STRASBOURG, France, DEC. 12, 2004 (Zenit.org).- Amid the ongoing debates over secularism, a new book focuses on the contribution of St. Benedict and the Benedictines to the continent’s humanism.
The volume, entitled “St. Benedict, the First European,” written by Polish researcher Ludmilla Grygiel, was presented at the initiative of the Life and Family Foundation of Subiaco, for the 140th anniversary of the proclamation of the saint as patron of Europe. The book was presented at the headquarters of the European Parliament.
At the presentation Grygiel recalled that “the period following antiquity, in which St. Benedict lived, had many features similar to those of postmodernity.”
“The present European crisis,” she said, “is not due so much to economic difficulties or political differences, as it is to Europeans’ identity crisis, caused by forgetfulness of their own cultural provenance, and rejection of their own genealogy.”
According to the writer, “St.
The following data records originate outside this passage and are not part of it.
Relaxed surfaces of Mn2Si (Pnma)

Miller indices refer to the conventional cell with roughly a = 5.1 Å, b = 3.9 Å, c = 7.5 Å. A slab's termination, or an adsorbate's site, needn't be the most stable one. Unless it was free, the lattice is the bulk crystal's, which may come from another functional.

A (013) slab (40 Mn and 20 Si atoms, net moment 124.9 μB), relaxed in r2SCAN:
60
Lattice="5.0609 0 0 0 13.9423 0 0 0 23.477" pbc="T T F"
Mn 0.921 3.941 7.092
Mn 2.242 6.353 7.107
Mn 1.609 10.912 7.092
Mn 0.288 13.324 7.107
Si 1.562 1.54 7.183
Si 0.969 8.511 7.183
Mn 4.142 1.945 7.577
Mn 3.449 8.916 7.577
Si 3.537 4.357 7.732
Si 4.054 11.328 7.732
Mn 4.756 6.613 8.003
Mn 2.835 13.585 8.003
Mn 2.128 2.888 9.265
Si 1.106 5.227 9.287
Mn 0.402 9.859 9.265
Si 1.425 12.198 9.287
Mn 0.728 0.64 9.378
Mn 1.802 7.611 9.378
Mn 4.663 3.334 9.913
Mn 3.381 5.599 9.896
Mn 2.928 10.305 9.913
Mn 4.211 12.57 9.896
Si 3.528 1.005 9.958
Si 4.063 7.977 9.958
Si 1.016 1.946 11.411
Mn 0.439 6.566 11.381
Si 1.514 8.917 11.411
Mn 2.091 13.537 11.381
Mn 1.741 4.296 11.47
Mn 0.79 11.267 11.47
Mn 3.32 2.32 12.007
Mn 4.271 9.291 12.007
Mn 4.622 0.05 12.096
Si 4.045 4.669 12.066
Mn 2.97 7.021 12.096
Si 3.547 11.641 12.066
Si 1.533 5.61 13.519
Si 0.998 12.581 13.519
Mn 1.68 1.017 13.581
Mn 0.398 3.282 13.564
Mn 0.85 7.988 13.581
Mn 2.133 10.253 13.564
Mn 4.333 5.976 14.099
Mn 3.259 12.947 14.099
Si 3.955 1.389 14.19
Mn 2.933 3.727 14.212
Si 3.636 8.36 14.19
Mn 4.659 10.699 14.212
Mn 0.305 0.002 15.474
Mn 2.226 6.974 15.474
Si 1.524 2.259 15.745
Si 1.007 9.23 15.745
Mn 0.919 4.671 15.9
Mn 1.612 11.642 15.9
Si 3.499 5.075 16.294
Si 4.092 12.047 16.294
Mn 2.819 0.263 16.37
Mn 4.14 2.675 16.385
Mn 4.773 7.234 16.37
Mn 3.452 9.646 16.385

A (101) slab (24 Mn and 12 Si atoms, net moment 73.1 μB), relaxed in r2SCAN:
36
Lattice="3.9209 0 0 0 9.0356 0 0 0 26.3069" pbc="T T F"
Mn 2.941 0.1 7.173
Si 0.98 7.532 7.246
Mn 2.941 2.902 7.806
Mn 0.98 5.129 7.906
Si 0.98 1.412 8.015
Mn 2.941 6.904 8.52
Si 2.941 4.706 9.44
Mn 0.98 8.4 9.506
Mn 0.98 3.203 9.674
Mn 2.941 1.085 9.799
Mn 0.98 5.914 10.541
Si 2.941 7.639 10.789
Si 0.98 1.423 11.333
Mn 2.941 3.144 11.484
Mn 0.98 8.057 12.24
Mn 2.941 5.77 12.32
Si 0.98 4.27 12.448
Mn 2.941 0.717 12.656
Mn 0.98 2.118 13.651
Si 2.941 7.601 13.859
Mn 0.98 6.1 13.987
Mn 2.941 3.813 14.067
Mn 0.98 8.727 14.823
Si 2.941 1.412 14.974
Si 0.98 4.232 15.518
Mn 2.941 5.956 15.765
Mn 0.98 1.75 16.508
Mn 2.941 8.668 16.633
Mn 2.941 3.47 16.8
Si 0.98 7.164 16.867
Mn 0.98 4.966 17.787
Si 2.941 1.423 18.292
Mn 2.941 6.741 18.4
Mn 0.98 8.968 18.501
Mn 0.98 2.735 19.134
Si 2.941 4.338 19.061

A (210) slab (40 Mn and 20 Si atoms, net moment 125.5 μB), relaxed in r2SCAN:
60
Lattice="7.4853 0 0 0 9.333 0 0 0 23.4548" pbc="T T F"
Mn 3.3 2.397 7.035
Si 0.861 2.703 6.994
Mn 0.443 7.063 7.035
Si 2.881 7.369 6.994
Mn 1.501 0.267 7.156
Mn 2.242 4.934 7.156
Si 4.7 4.44 7.506
Si 6.528 9.107 7.506
Mn 5.979 2.192 7.603
Mn 5.249 6.859 7.603
Mn 7.097 4.586 7.765
Mn 4.131 9.253 7.765
Si 2.703 1.224 9.234
Si 1.04 5.891 9.234
Mn 0.286 1.097 9.307
Mn 3.456 5.763 9.307
Mn 1.45 3.425 9.367
Mn 2.292 8.091 9.367
Mn 4.082 3.25 9.533
Mn 7.146 7.917 9.533
Mn 5.208 0.893 9.928
Si 6.496 3.097 9.93
Mn 6.02 5.559 9.928
Si 4.732 7.763 9.93
Si 2.718 4.529 11.196
Si 1.024 9.196 11.196
Mn 2.373 2.09 11.538
Mn 1.37 6.756 11.538
Mn 0.337 4.278 11.646
Mn 3.406 8.945 11.646
Mn 7.148 1.76 11.809
Mn 4.079 6.427 11.809
Mn 5.112 3.949 11.917
Mn 6.116 8.615 11.917
Si 4.767 1.509 12.258
Si 6.461 6.176 12.258
Mn 1.465 0.479 13.527
Si 0.99 2.942 13.524
Mn 2.277 5.146 13.527
Si 2.753 7.609 13.524
Mn 3.404 2.788 13.922
Mn 0.339 7.455 13.922
Mn 4.029 0.276 14.148
Mn 6.035 2.614 14.087
Mn 7.199 4.942 14.148
Mn 5.193 7.281 14.087
Si 6.445 0.148 14.221
Si 4.782 4.815 14.221
Mn 0.388 1.452 15.69
Mn 3.354 6.119 15.69
Si 2.785 1.598 15.949
Mn 1.506 3.846 15.851
Si 0.958 6.265 15.949
Mn 2.236 8.513 15.851
Mn 5.243 1.105 16.299
Mn 5.985 5.771 16.299
Mn 4.185 3.642 16.419
Mn 7.043 8.309 16.419
Si 6.624 3.336 16.46
Si 4.604 8.003 16.46

A (010) slab (24 Mn and 12 Si atoms, net moment 75.6 μB), relaxed in r2SCAN:
36
Lattice="5.0609 0 0 0 7.4853 0 0 0 24.0821" pbc="T T F"
Mn 1.665 0.376 6.868
Mn 4.195 3.367 6.868
Si 4.119 0.92 7.068
Si 1.589 2.823 7.068
Mn 2.136 5.2 7.131
Mn 4.666 6.028 7.131
Mn 0.423 1.426 9.077
Mn 2.954 2.317 9.077
Mn 0.774 4.034 9.091
Si 3.567 4.757 9.085
Si 1.036 6.471 9.085
Mn 3.304 7.193 9.091
Si 4.026 1.029 11.048
Si 1.496 2.714 11.048
Mn 1.725 0.305 11.07
Mn 4.255 3.438 11.07
Mn 2.123 5.19 11.06
Mn 4.654 6.038 11.06
Mn 0.407 1.447 13.022
Mn 2.938 2.296 13.022
Mn 0.806 4.048 13.012
Si 3.565 4.771 13.034
Si 1.035 6.457 13.034
Mn 3.336 7.18 13.012
Mn 1.756 0.292 14.991
Si 4.025 1.014 14.997
Si 1.494 2.729 14.997
Mn 4.287 3.451 14.991
Mn 2.107 5.168 15.005
Mn 4.638 6.06 15.005
Mn 0.394 1.457 16.951
Mn 2.925 2.285 16.951
Si 3.472 4.663 17.014
Si 0.942 6.565 17.014
Mn 0.866 4.118 17.214
Mn 3.396 7.109 17.214

A (211) slab (48 Mn and 24 Si atoms, net moment 145.6 μB), relaxed in r2SCAN with the first 24 atoms held:
72
Lattice="8.45 0 0 -3.6386 8.5945 0 0 0 26.1506" pbc="T T F"
Mn 3.126 4.739 11.23
Si 5.596 0.569 11.635
Mn 5.02 2.969 11.587
Mn 4.016 7.611 11.838
Si 1.371 0.293 12.013
Mn -1.099 4.167 12.016
Mn 7.73 1.621 12.089
Si 5.26 5.494 12.093
Mn -1.024 6.77 12.267
Mn 1.611 2.819 12.519
Si 1.035 5.219 12.47
Mn 3.505 1.048 12.875
Mn 1.307 7.546 13.276
Mn 3.201 5.776 13.632
Si 3.776 3.376 13.68
Mn 5.836 1.824 13.884
Si -0.449 3.101 14.058
Mn 5.91 4.428 14.134
Mn -2.918 6.974 14.061
Si 3.441 8.301 14.138
Mn 0.795 0.983 14.312
Si -0.784 8.026 14.516
Mn -0.209 5.626 14.564
Mn 1.685 3.855 14.92
Mn 3.176 7.659 7.148
Si 5.484 3.545 7.527
Mn 5.21 5.968 7.543
Mn 7.489 1.922 7.715
Si 1.207 3.33 7.797
Mn -0.944 7.244 7.772
Si -3.077 8.524 7.854
Mn -0.827 4.575 8.008
Mn 2.648 1.348 8.091
Si 1.12 8.425 8.245
Mn 1.46 5.908 8.373
Mn 3.412 4.013 8.617
Mn 4.971 1.969 9.195
Si 3.712 6.307 9.516
Mn 6.895 0.159 9.572
Mn 5.746 4.776 9.844
Mn 0.726 1.382 9.926
Si -0.498 6.107 9.952
Mn -2.584 7.407 9.968
Si 7.084 2.688 10.075
Mn 0.804 4.001 10.212
Mn 3.424 0.02 10.424
Si 2.861 2.435 10.402
Mn 1.682 6.848 10.82
Mn 3.13 1.747 15.33
Si 1.951 6.159 15.749
Mn 1.387 8.575 15.727
Mn 4.007 4.593 15.939
Si -2.273 5.906 16.075
Mn 7.395 1.187 16.182
Si 5.309 2.487 16.199
Mn 4.085 7.213 16.224
Mn -0.935 3.819 16.307
Si 1.099 2.288 16.635
Mn -2.084 8.435 16.578
Mn -0.16 6.625 16.956
Mn 1.399 4.581 17.533
Mn 3.351 2.687 17.777
Si 3.691 0.17 17.906
Mn 5.638 4.019 18.142
Mn 2.163 7.246 18.059
Si 7.889 0.07 18.297
Mn 5.755 1.351 18.379
Si 3.605 5.264 18.353
Mn -2.677 6.672 18.436
Mn -0.399 2.626 18.608
Si -0.673 5.05 18.624
Mn 1.635 0.935 19.002

A (021) slab (48 Mn and 24 Si atoms, net moment 152.4 μB), relaxed in r2SCAN:
72
Lattice="5.0609 0 0 0 15.4754 0 0 0 25.5069" pbc="T T F"
Mn 1.259 12.953 6.929
Si 3.85 13.486 7.292
Mn 2.015 6.241 7.384
Si 0.672 15.261 7.62
Mn 3.152 0.35 7.728
Mn 4.588 7.071 7.674
Mn 1.574 8.855 7.817
Si 4.012 9.39 8.219
Mn 0.317 2.082 8.304
Mn 2.838 2.976 8.539
Si 1.835 11.167 8.634
Mn 4.498 11.701 8.77
Mn 0.704 4.645 8.972
Si 3.443 5.323 9.152
Mn 2.223 13.525 9.336
Mn 4.675 14.314 9.605
Si 0.982 7.015 9.659
Mn 3.256 7.705 9.848
Mn 1.676 0.511 9.954
Si 3.946 1.209 10.132
Mn 0.463 9.391 10.242
Mn 3.035 10.251 10.512
Si 1.403 2.867 10.575
Mn 4.167 3.561 10.759
Mn 0.916 11.87 10.931
Si 3.686 12.58 11.109
Mn 2.057 5.257 11.201
Mn 4.604 6.071 11.429
Si 1.058 14.223 11.551
Mn 3.335 14.904 11.738
Mn 1.731 7.777 11.896
Mn 0.355 1.146 12.137
Si 4.049 8.483 12.062
Mn 2.866 1.967 12.388
Si 1.596 10.117 12.497
Mn 4.357 10.804 12.694
Mn 0.704 3.678 12.813
Si 3.465 4.365 13.01
Mn 2.195 12.515 13.119
Si 1.012 6 13.445
Mn 4.706 13.336 13.37
Mn 3.33 6.705 13.611
Mn 1.725 15.053 13.769
Si 4.003 0.259 13.956
Mn 0.457 8.411 14.078
Mn 3.004 9.225 14.306
Si 1.375 1.902 14.398
Mn 4.145 2.612 14.576
Mn 0.894 10.921 14.748
Si 3.658 11.615 14.931
Mn 2.026 4.231 14.995
Mn 4.598 5.091 15.265
Si 1.115 13.273 15.375
Mn 3.385 13.971 15.553
Mn 1.805 6.777 15.659
Si 4.078 7.467 15.848
Mn 0.386 0.168 15.902
Mn 2.838 0.957 16.171
Si 1.617 9.159 16.355
Mn 4.357 9.837 16.535
Mn 0.563 2.782 16.737
Si 3.226 3.315 16.873
Mn 2.223 11.506 16.968
Mn 4.744 12.4 17.202
Si 1.049 5.092 17.288
Mn 3.487 5.627 17.69
Mn 0.473 7.411 17.833
Mn 1.909 14.133 17.779
Si 4.389 14.697 17.887
Mn 3.046 8.241 18.123
Si 1.211 0.996 18.215
Mn 3.802 1.529 18.577

A (012) slab (32 Mn and 16 Si atoms, net moment 100.7 μB), relaxed in r2SCAN:
48
Lattice="5.0609 0 0 0 10.8407 0 0 0 25.2513" pbc="T T F"
Si 1.734 8.241 7.127
Mn 0.37 6.146 7.453
Mn 4.311 8.852 7.479
Mn 1.637 3.712 7.931
Mn 2.924 6.523 8.326
Si 0.97 1.351 8.477
Si 4.098 4.269 8.46
Mn 3.456 1.817 8.729
Mn 2.141 10.009 8.813
Mn 0.759 7.774 9.459
Mn 4.685 10.492 9.629
Si 1.437 5.417 9.829
Si 3.527 8.261 9.987
Mn 0.393 3.111 10.25
Mn 4.231 5.893 10.395
Mn 1.78 0.909 10.788
Mn 2.922 3.662 10.793
Si 1.082 9.416 11.206
Si 4.051 1.402 11.3
Mn 2.108 7.111 11.658
Mn 3.335 9.914 11.737
Mn 0.809 4.913 12.181
Mn 4.647 7.718 12.261
Si 1.507 2.601 12.55
Si 3.554 5.404 12.702
Mn 0.414 0.286 12.991
Mn 4.252 3.091 13.071
Mn 1.726 8.931 13.514
Mn 2.953 0.894 13.594
Si 1.01 6.603 13.951
Si 3.979 9.429 14.045
Mn 2.139 4.343 14.458
Mn 3.28 7.095 14.463
Mn 0.83 2.112 14.856
Mn 4.668 4.893 15.001
Si 1.534 10.584 15.264
Si 3.624 2.588 15.422
Mn 0.375 8.353 15.623
Mn 4.302 0.23 15.792
Mn 2.92 8.837 16.438
Mn 1.605 6.188 16.523
Si 0.963 3.736 16.791
Si 4.091 6.653 16.774
Mn 2.137 1.481 16.925
Mn 3.424 4.292 17.321
Mn 4.691 1.858 17.798
Mn 0.75 9.993 17.772
Si 3.327 10.605 18.125

A (021) slab (48 Mn and 24 Si atoms, net moment 149.2 μB), relaxed in r2SCAN with the first 28 atoms held:
72
Lattice="5.0609 0 0 0 15.4754 0 0 0 26.1827" pbc="T T F"
Si 1.499 10.11 10.933
Mn 4.282 10.82 11.119
Mn 0.779 3.662 11.271
Si 3.562 4.372 11.457
Mn 2.11 12.475 11.552
Mn 4.64 13.366 11.786
Si 1.032 5.992 11.881
Mn 3.31 6.703 12.067
Mn 1.751 15.02 12.219
Si 4.029 0.255 12.405
Mn 0.421 8.357 12.501
Mn 2.951 9.248 12.734
Si 1.499 1.875 12.829
Mn 4.282 2.586 13.015
Mn 0.779 10.903 13.167
Mn 2.11 4.24 13.449
Si 3.562 11.613 13.353
Mn 4.64 5.131 13.682
Si 1.032 13.233 13.778
Mn 3.31 13.944 13.964
Mn 1.751 6.786 14.116
Si 4.029 7.496 14.302
Mn 0.421 0.123 14.397
Mn 2.951 1.014 14.63
Si 1.499 9.116 14.726
Mn 4.282 9.827 14.912
Mn 0.779 2.669 15.064
Si 3.562 3.379 15.25
Si 1.69 10.98 7.144
Mn 4.27 11.557 7.162
Mn 2.107 13.374 7.682
Mn 4.654 14.291 7.955
Si 0.808 6.904 8.114
Mn 3.269 7.602 8.067
Mn 1.738 0.594 8.186
Si 4.192 1.195 8.525
Mn 0.437 9.322 8.541
Mn 4.274 3.686 8.94
Si 1.601 2.91 9.022
Mn 2.96 10.179 9.045
Mn 0.766 11.848 9.359
Mn 2.065 5.26 9.536
Si 3.564 12.581 9.548
Mn 4.598 6.126 9.982
Si 1.067 14.204 9.958
Mn 3.326 14.956 10.159
Mn 1.77 7.764 10.303
Si 4.073 8.492 10.489
Mn 0.465 1.105 10.592
Mn 3 2.012 10.814
Mn 2.061 11.477 15.369
Mn 4.596 12.383 15.591
Si 0.988 4.997 15.694
Mn 3.291 5.725 15.879
Mn 1.735 14.008 16.024
Mn 0.463 7.362 16.2
Si 3.994 14.76 16.225
Si 1.497 0.907 16.635
Mn 2.996 8.228 16.646
Mn 4.295 1.641 16.824
Mn 2.101 3.31 17.138
Mn 0.786 9.803 17.242
Si 3.459 10.579 17.16
Mn 4.624 4.166 17.641
Si 0.869 12.293 17.658
Mn 3.323 12.894 17.997
Mn 1.792 5.887 18.115
Si 4.253 6.585 18.069
Mn 0.407 14.673 18.228
Mn 2.954 0.114 18.5
Mn 0.791 1.932 19.021
Si 3.371 2.509 19.039

A (212) slab (48 Mn and 24 Si atoms, net moment 149.2 μB), relaxed in r2SCAN:
72
Lattice="9.0356 0 0 2.8347 8.8921 0 0 0 25.6162" pbc="T T F"
Si 10.514 7.792 6.988
Mn 8.938 1.056 7.28
Mn 6.184 0.71 7.703
Mn 2.03 5.256 7.762
Mn 3.711 7.319 7.798
Si 1.603 2.819 7.943
Mn 2.365 0.519 8.091
Si 4.486 5.034 8.116
Mn 8.633 6.88 8.289
Mn 3.992 2.593 8.67
Si 7.588 2.215 8.932
Mn 8.885 4.254 8.956
Mn 5.985 6.731 9.128
Si 7.246 8.844 9.186
Mn 6.154 4.066 9.533
Mn 10.903 8.528 9.507
Si 10.368 6.124 9.939
Mn 0.704 1.661 9.968
Si 4.326 8.248 10.125
Mn 2.122 3.813 10.17
Mn 5.804 1.547 10.313
Mn 3.813 5.824 10.466
Si 7.66 5.679 10.637
Mn 8.767 7.868 10.907
Mn 3.142 1.174 10.977
Si 4.351 3.365 11.018
Mn 7.983 3.173 11.255
Mn 6.142 7.494 11.579
Si 7.626 0.743 11.663
Mn 9.648 5.061 11.929
Mn 11.13 7.243 11.941
Si 1.349 2.72 12.127
Mn 5.842 4.976 12.076
Mn 1.004 0.277 12.395
Si 4.767 0.217 12.722
Mn 5.909 2.408 12.789
Mn 3.126 4.507 12.827
Si 4.269 6.698 12.894
Mn 8.032 6.639 13.222
Mn 3.193 1.939 13.54
Si 7.687 4.196 13.489
Mn 8.423 1.854 13.687
Mn 9.776 8.564 13.675
Si 10.445 6.172 13.953
Mn 5.729 8.314 14.038
Mn 10.088 3.743 14.361
Si 4.685 3.551 14.598
Mn 5.894 5.742 14.639
Mn 3.103 7.94 14.709
Si 1.376 1.237 14.979
Mn 5.223 1.092 15.151
Mn 3.231 5.368 15.304
Mn 6.914 3.102 15.446
Si 7.544 7.56 15.492
Mn 8.331 5.255 15.648
Si 7.704 0.792 15.677
Mn 2.882 2.849 16.084
Mn 10.003 7.279 16.109
Si 4.624 6.964 16.43
Mn 3.051 0.185 16.488
Mn 9.186 2.661 16.66
Si 10.483 4.7 16.684
Mn 5.044 4.323 16.946
Mn 0.403 0.035 17.327
Si 4.549 1.881 17.5
Mn 6.67 6.396 17.526
Si 7.432 4.096 17.673
Mn 8.159 8.488 17.818
Mn 7.006 1.66 17.854
Mn 2.852 6.206 17.913
Mn 9.133 5.859 18.337
Si 10.392 8.015 18.628

A (011) slab (24 Mn and 12 Si atoms, net moment 76.5 μB), relaxed in r2SCAN with the first 16 atoms held:
36
Lattice="5.0609 0 0 0 8.45 0 0 0 25.0404" pbc="T T F"
Si 1.499 2.854 10.613
Si 1.032 7.079 10.613
Mn 4.282 3.505 10.954
Mn 3.31 7.73 10.954
Mn 0.421 0.795 11.748
Mn 2.11 5.02 11.748
Mn 2.951 1.611 12.175
Mn 4.64 5.836 12.175
Mn 0.779 3.126 12.969
Mn 1.751 7.351 12.969
Si 3.562 3.776 13.309
Si 4.029 8.001 13.309
Si 1.499 1.035 14.086
Si 1.032 5.26 14.086
Mn 4.282 1.685 14.427
Mn 3.31 5.91 14.427
Si 1.7 4.573 7.089
Mn 4.276 5.213 7.26
Mn 0.387 2.668 8.095
Mn 2.082 6.779 8.147
Mn 4.636 7.638 8.658
Mn 2.945 3.418 8.815
Mn 1.758 0.704 9.385
Mn 0.746 4.921 9.47
Si 4.112 1.365 9.758
Si 3.551 5.6 9.827
Mn 0.416 7.443 15.143
Mn 2.121 3.249 15.168
Mn 4.706 3.958 15.637
Mn 2.945 8.188 15.746
Mn 0.718 1.186 16.665
Mn 1.716 5.677 16.655
Si 3.327 1.931 16.822
Si 4.184 6.21 16.769
Si 1.276 3.432 17.594
Mn 3.722 4.076 18.065

A (011) slab (24 Mn and 12 Si atoms, net moment 73.7 μB), relaxed in r2SCAN:
36
Lattice="5.0609 0 0 0 8.45 0 0 0 23.9226" pbc="T T F"
Si 0.811 0.37 7.155
Si 1.719 4.595 7.155
Mn 3.302 1.017 7.274
Mn 4.289 5.242 7.274
Mn 0.448 2.644 8.094
Mn 2.082 6.869 8.094
Mn 2.968 3.331 8.791
Mn 4.623 7.556 8.791
Mn 1.775 0.705 9.471
Mn 0.756 4.93 9.471
Si 4.105 1.36 9.806
Si 3.486 5.585 9.806
Si 1.443 2.842 10.593
Si 1.087 7.067 10.593
Mn 4.267 3.509 10.966
Mn 3.324 7.734 10.966
Mn 0.415 0.793 11.787
Mn 2.116 5.018 11.787
Mn 2.945 1.612 12.135
Mn 4.646 5.837 12.135
Mn 0.794 3.122 12.956
Mn 1.737 7.347 12.956
Si 3.618 3.789 13.329
Si 3.974 8.014 13.329
Si 1.575 1.046 14.117
Si 0.956 5.271 14.117
Mn 4.305 1.7 14.452
Mn 3.286 5.925 14.452
Mn 2.093 3.299 15.132
Mn 0.438 7.524 15.132
Mn 4.613 3.986 15.829
Mn 2.979 8.211 15.829
Mn 0.771 1.389 16.649
Mn 1.759 5.614 16.649
Si 3.342 2.035 16.767
Si 4.25 6.26 16.767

Benedict leads us to a sphere that precedes and transcends politics, namely culture; he reminds us of Europe’s primordial cultural unity.”
“With loving care, he is concerned about the integral development of man with full respect for his dignity and divine rights,” thus determining “the special character of European culture, whose center is the human person,” the researcher said.
Thanks to Benedict (480-543), one the phenomena characteristic of Western Christianity — the separation of throne and altar — began to be affirmed, the Pole said.
At the same time, the founder of Western monasticism inspired the formulation of politics as service to the good of each person and to the common good, Grygiel added.
Therefore, “the Christianization of Europe coincides with the process of humanization of politics and legislation which are nourished by fundamental Christian values,” she said. “Together with the New Evangelization, there should be a course on the new Europeanization of Europe, inspired by what it was at the beginning.”